Augusto Campana, “Felice Feliciano e la prima edizione del Valturio”, Maso Finiguerra, V.3 (1940), 211-222.

Daniela Fattori, “Spigolature su Felice Feliciano da Verona”, La Bibliofilia, XCIV.3 (1992), 263-269.

L’ ‘Antiquario’ Felice Feliciano 1995:  L’ ‘Antiquario’ Felice Feliciano veronese. Tra epigrafia antica, letteratura e arti del libro. Atti del Convegno di Studi, Verona 1993, ed. A. Contò and L. Quaquarelli, Padua, 1995 (Medioevo e Umanesimo, 89), in particular Agostino Contò, “Non scripto calamo.

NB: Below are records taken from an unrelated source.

monoclinic Au2Mo4Si5 (space group C2/m) / ML-DFT-r2SCAN / elastic constant (C44): 93.4 GPa
Y3Cu4Ge2 (space group P-62m) / ML-DFT-r2SCAN / elastic constant (C44): 67.0 GPa
tetragonal Cl2F4K8Na4O3 (space group I4/mmm) / ML-DFT-r2SCAN / elastic constant (C44): 16.1 GPa
cubic La2PbS4 (space group Fd-3m) / ML-r2SCAN+rVV10 / elastic constant (C44): 11.0 GPa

Surrogate-model predictions for known or invented materials (not calculations)

LaLiPd6O8 (P63/mmc) by ML-r²SCAN => λ_dip (reflectance) 535 nm
O₆VYZr (P4₂nm) by ML-r2SCAN shifted to the HSE06 gap => refractive index along the c axis at 589 nm 2.54
La4N2Se3 (C2/c), At on Se's site, in the growth that favours it most by ML-r2SCAN+rVV10 with HSE06 band edges (remark: further charges may be stable) => formation energy (charge +1, Fermi level at VBM) -1.68 eV
Al₅Cu₂Ni₅Ti₄Zr₄ (P4/mmm) by ML-r²SCAN => maximum ρλ over the transport axes 72 ×10⁻¹⁶ Ω m²
FeIrSc₃Sn₃ (P6₃/mmc) by ML-r²SCAN => first (lowest) plasmon energy 15.1 eV
H₄LiLu (Pban) by ML-HSEsol => predicted min. direct gap 3.52 eV
ZnHfN2 (I-42d), neutral N vacancy by ML-r²SCAN => total magnetic moment change ΔM upon vacancy formation 1.023 μB
Mg8NiAu2 (C2/m) by ML-r²SCAN => product of bulk resistivity and mean free path (ρ0λ) along the optimal axis 11.4 ×10⁻¹⁶ Ω m²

Predictions of a model fitted to DFT for materials that may not exist (not simulated directly):

[ML-r2SCAN] GeRhGa (P4/nmm): ρ_0λ product = 12.4 ×10⁻¹⁶ Ω m²
[ML-r2SCAN] Ca3TaO6 (P21/c): elastic stiffness C13 = 80 GPa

Felice Feliciano e la tipografia”, 289-312.

Agostino Contò in Mantegna e le Arti a Verona 2006:  Mantegna e le Arti a Verona 1450-1500, [exhibition catalogue], ed. S. Marinelli and P. Marini, Venice, 2006, 455-6, no. 188.

Donatella Frioli, “Per la tradizione manoscritta di Roberto Valturio. Appunti e spunti di ricerca”, in Roberto Valturio, De re military. Saggi critici, ed. by Paola Delbianco, Rimini and Milan, 2006, 69-93.

Agostino Conto’, “Da Rimini a Verona: le edizioni quattrocentesche del De re militari”, in Roberto Valturio, cit., 95-104.

Donatella Frioli, “Da Rimini a Verona: Roberto Valturio, Domenico Foschi e Felice Feliciano”, in Virtute et labore. Studi offerti a Giuseppe Avarucci per i suoi settant’anni, ed. by Rosa Maria Borraccini and Giammario Borri, II, Spoleto, 2008, 1073-1109.